One of the most interesting Charon-Pluto facts is, Charon also shares a mutually tidally locked motion with her parental planet. Considering the size and motional relation with Pluto, you might also hear some scientists call Pluto-Charon system a binary (double) planet system.
Scientific estimations reveal that Charon moon together with other Pluto moons were formed as a result of a collision between Pluto and another planet. It’s always hard to roll the time back, accurately estimate and make 100% sure how it exactly happened, however that’s the best scneario according to current formations.

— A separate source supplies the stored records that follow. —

Q: What does rev-vdW-DF2 give for trigonal Ge2As2Te5 in P-3m1 (+0.8% isotropic strain within the (0001) plane) (remark: doubtful: the gap is so narrow that the bands may be inverted)?
A: The reciprocal of the direction-averaged inverse hole effective mass is 0.106 m_e.

Q: What does LDA+U give for orthorhombic magnesium cadmium tungsten oxide Mg2CdWO6 in Imm2 (remark: doubtful)?
A: The reciprocal of the direction-averaged inverse hole effective mass is 1.200 m_e.

Task: estimate the LDA result for trigonal scandium aluminum nitride Sc2AlN3 in P-3m1 (remark: without LO-TO splitting).
Answer: highest-frequency Γ mode without LO–TO splitting 716 cm^-1

Task: estimate the TPSS result for tetragonal Ag-Cu-Ni-Sn compound Ag4CuNiSn2 in P-4m2 (remark: doubtful: it includes the strain energy of another functional's geometry).
Answer: E_f -0.03 eV per atom

Task: estimate the PBE result for LaFe9Ga4C in I4/mcm.
Answer: highest spin moment of any atom 2.230 Bohr magnetons

Q: What does r2SCAN give for cubic rubidium vanadium niobium oxide Rb2VNbO6 in Fm-3m (lattice fixed to that of Rb2TaNbO6)?
A: The mean NN distance is 2.159 Å and the mean distance d_avg of the 6 nearest atoms from the V site is 1.972 Å.

Task: estimate the RPBE result for Sr2TiSnO6 in P4mm (+0.75% biaxial strain in the (001) plane).
Answer: CBM effective mass 2.92 m_e

Q: What does HSE06 give for moschelite (HgI) in I4/mmm?
A: The calculated lowest direct bandgap is 2.624 eV.

Task: estimate the PBE result for orthorhombic Pr-Mn-Co compound PrMnCo in Ima2 (-2.4% isotropic strain within the (001) plane) (remark: doubtful).
Answer: net magnetization 0.00 μ_B/atom

Task: estimate the WC result for PbSb2O6-type NiSb2O6.
Answer: CBM effective mass 0.26 m_e

Task: estimate the SevenNet-l3i5 (machine-learned potential) result for tetragonal Na-Al-Pb compound NaAlPb in P4/nmm (remark: without LO-TO splitting).
Answer: highest-frequency Γ mode without LO–TO splitting 184 cm^-1

Task: estimate the r2SCAN result for trigonal lanthanum lutetium oxide LaLu3O6 in P3m1 (remark: doubtful).
Answer: reciprocal of the direction-averaged inverse hole effective mass 1.421 m_e

Task: estimate the PBEsol result for HfZrTiN3 in P3m1.
Answer: cell volume per atom 10.8 Å³ per atom

Task: estimate the r2SCAN result for rhombohedral PbHg4SeTe4 in R3m.
Answer: cell volume per atom 36.5 Å³ per atom

Task: estimate the PBE result for tetragonal ordered CsSn0.5Ge0.5I3 in P4/m.
Answer: calculated energy band gap 0.50 eV
Experimentally, CsSn0.5Ge0.5I3 (alloy, R3m) has a band gap of 1.5 eV (film, optical absorption).

Q: What does PBE give for tetragonal hafnium niobium oxide Hf3NbO8 in P-4m2 (-1.6% isotropic strain within the (110) plane) (remark: doubtful: the average over energy may be far from the value at the Fermi level itself, and can even change the other way)?
A: The density of states within about 0.4 eV of the Fermi energy is 0.261 states/eV per atom.

Task: estimate the GW (G₀W₀@PBE) result for cubic sodium bismuth fluoride NaBiF6 in Fm-3m (lattice fixed to that of NaSbF6).
Answer: calculated lowest direct bandgap 7.045 eV

Task: estimate the HSE06@PBE result for BN in P63/mmc (started as NiAs type).
Answer: calculated energy band gap 2.63 eV
In experiments on BN (hexagonal, P63/mmc), the band gap is 6.4 eV (approximate).

Task: estimate the PBE result for tetragonal lead titanium tin oxide Pb2TiSnO6 in P4/mmm (P4/mmm atomic arrangement with 67% mixed pairs).
Answer: configurational energy (Fm-3m ordering taken as zero) 8.360 meV atom⁻¹

Q: What does HSE06@PBE give for senarmontite (Sb2O3) (-0.5% isotropic strain within the (001) plane)?
A: The calculated energy band gap is 4.01 eV.
In the lab, unstrained Sb2O3 (senarmontite, Fd-3m) shows a band gap of 4.2 eV.

Task: estimate the PBEsol result for orthorhombic indium gallium antimonide In2GaSb3 in Imm2.
Answer: lowest ω_opt(Γ) (< 0 if imaginary) 39.28 cm^-1

Task: estimate the optB88-vdW result for trigonal ordered HfS0.5Se1.5 in P3m1 (-0.5% isotropic strain within the (0001) plane).
Answer: strain-induced change in total energy 0.567 meV atom⁻¹ and average in-plane stress (σ_xx + σ_yy)/2 (tensile > 0) -0.741 GPa

Q: What does vdW-DF give for a sheet of AgBr?
A: The average in-plane Young's modulus of the sheet is 4.41 N/m.

Q: What does SevenNet-0 (machine-learned potential) give for trigonal ordered HgS0.5Se0.5 in P3m1 ((0001) biaxial strain, ε_∥ = -3%, ε_⊥ = 0)?
A: The lowest ω_opt(Γ) (< 0 if imaginary) is 10.23 cm^-1.

Task: estimate the PBE result for tetragonal Fe-Co-Ni compound Fe8Co7Ni in P4/mmm.
Answer: density of states within about 0.4 eV of the Fermi energy 0.806 states/eV per atom, spin polarisation near the Fermi level -60.54 % and highest spin moment of any atom 2.821 Bohr magnetons

Q: What does revTPSS give for rock-salt PbTe in Fm-3m?
A: The Poisson's ratio from the Hill-averaged bulk and shear moduli is 0.252, the aggregate compressional wave velocity V_P is 3.063 km s⁻¹, the speed of sound (shear waves, polycrystal) is 1.763 km s⁻¹ and the θ_D^el is 179.7 K.
Experimentally, PbTe (Fm-3m) has a Poisson's ratio of 0.26, a longitudinal speed of sound of 2900 m/s (NaCl type), a transverse speed of sound of 1610 m/s (300 K, ultrasonic pulse-echo) and a Debye temperature of 125 K (cubic, single crystal).

Task: estimate the LDA result for zinc-blende GaAs in F-43m.
Answer: cell volume per atom 22.1 Å³ per atom
When it is measured, the volume is 22.59 Å³/atom (diffraction).

Task: estimate the PBEsol result for tetragonal silver rhenium sulfide AgReS4 in I4_1/amd (remark: doubtful).
Answer: CBM effective mass 1.96 m_e

Task: estimate the r²SCAN+rVV10 result for PbS in P63/mmc (started as NiAs type).
Answer: D_calc 7.470 g/cm^3, mean NN distance 2.990 Å, a 4.095 Å, lattice parameter c 7.323 Å and shortest Pb nearest-neighbor distance 2.990 Å
In the lab, PbS (cubic, Fm-3m) shows a density of 7.61 g/cm³.

Q: What does PBE0 give for rhombohedral ordered Bi2S1.5Te1.5 in R3m?
A: The calculated energy band gap is 1.16 eV.
In the lab, Bi2S1.5Te1.5 (alloy, R-3m) shows a band gap of 0.2 eV (ARPES at 10-80 K).

Task: estimate the PET-OMAD-S (machine-learned potential) result for monoclinic In2Al2N3As in Cm (ε_[010] = +2.4%, uniaxial).
Answer: cell volume per atom 15.4 Å³ per atom

Q: What does PBE give for monoclinic ordered CuAlSe1.5Te0.5 in C2 (ε_[100] = +0.8%, uniaxial)?
A: The reciprocal of the direction-averaged inverse hole effective mass is 0.296 m_e, the strain-induced change in total energy is 0.282 meV atom⁻¹ and the uniaxial stress σ (positive in tension) is 0.501 GPa.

Charon Moon – Orbit and Rotation
At least for couple of billions of years, this moon is destined to be by her mother planet’s side. Since Charon moon is 1/4 mass of Pluto and has a remarkable gravitational influence, the gravitational center of Pluto System is outside the lands of Pluto. Below figure explains how Charon orbits this gravitational center around Pluto.
Most of you guys must have heard the songs written about dark side of the moon. You might call it charming, but it’s not a proper definition. We, as senseless science fans, can better call that the “unapparent side”.
Our Earth completes one rotation on its own axis in about 24 hours, mumbling “let’s call it a day”. And the Moon fulfills one tour around the Earth in 27 days and 8 hours . Hereupon during the rotation, only one side of the Moon is facing the Earth. We call this fact tidal locking. Moon is tidally locked to the Earth.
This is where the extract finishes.